I need to do a restore from week 3 and when I do so a tape fails, assuming the files were there in weeks 1 or 2 I still have a chance to recover the files.

Week 1 I take a conventional full backup, weeks 2,3,4 I take a synthetic full.

I need to do a restore from week 4, but a tape from the "real" full in week 1 fails - at this point I'm totally screwed aren't I?

Perhaps I've totally mis-understood how the synthetic full mechanism works in which case some help would be much appreciated.

I have two media agents with multi-gbps between them and each with an ultrium library attached.

The primary library has 48 slots and two drives and is physically attached to the file server where all our data is.

The smaller has 24 slots and a single drive and is currently used for weekday incrementals so they're stored away from the data.

Regards the remote office, you mention USB which I guess is for "backup to disk" which we don't have a license for?

I did think one option would be to migrate the existing media to the main library and then look at synthetic fulls, but it would be nice to have a full backup available at the remote site too, and AIUI any synchronous/aux copy copies from media to media so the bottleneck is still the 2mbps WAN link?
 
I think you are looking at Synthetic Fulls as if they work similar to an Incremental Job, which is not the case, and as NATD said, a Synthetic Full is the same as a "real" full and as such doesn't have dependencies on other backup jobs. So, if you lost Week 1, you would still be able to restore from weeks 2, 3 and 4.
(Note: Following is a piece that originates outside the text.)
Formula, Symmetry, Case, Theory, Result
Al₃B₂As₅, Imm2, "+3% biaxial strain in the (100) plane, other dimensions held", GGA-PBEsol, calculated Eg^dir 0.684 eV
Rb₂AuF, Cmcm, -, GGA-PBEsol, mean atomic volume 29.3 A^3/atom
TiPtCu₂, P4/mmm, -, SCAN, ΔEf -0.41 eV atom⁻¹
Zr₃Ir₆Fe₂Co, C2/m, -, WC, net spin moment 0.32 μ_B/atom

As for your slow link backups, I would suggest that you continue to backup all data locally, and then look at implementing something like Commvault CDR (at a cost) or Microsoft DFS (free) to replicate the user data from the remote site to your local site where it can be included in your regular Inc/Full backup cycle.
The benefit of this is that CDR and DFS can both trickle data over the slow link with little impact to link utilisation. The only downside is that the intial data copy will take some time, however, this shouldn't matter too much as the data is already being protected locally.


Just a couple of questions:
How many clients are you backing up locally?
Why do you need to separate the Incrementals and Fulls by location?
 
Yup my bad, I'd been thinking that if my full backup on week 1 was, say, 20 tapes, that my synthetic full on week 3 would only be 3 tapes of whatever the change delta - clearly not the case it just makes the synthetic from existing fulls and incrementals.

CDR may be an option, we're going to be implementing that shortly between the two local file servers/media agents to avoid needing to hit the tapes so quickly in the event of a disaster.

To answer your questions, only a dozen or so, and we separate solely so that should we lose the primary server/tape library on a weeknight, the incrementals are safe in the "off-site" library - the incremental backup takes no time so whilst I know I could switch it to the primary library and run an aux copy it's small enough not to be an issue.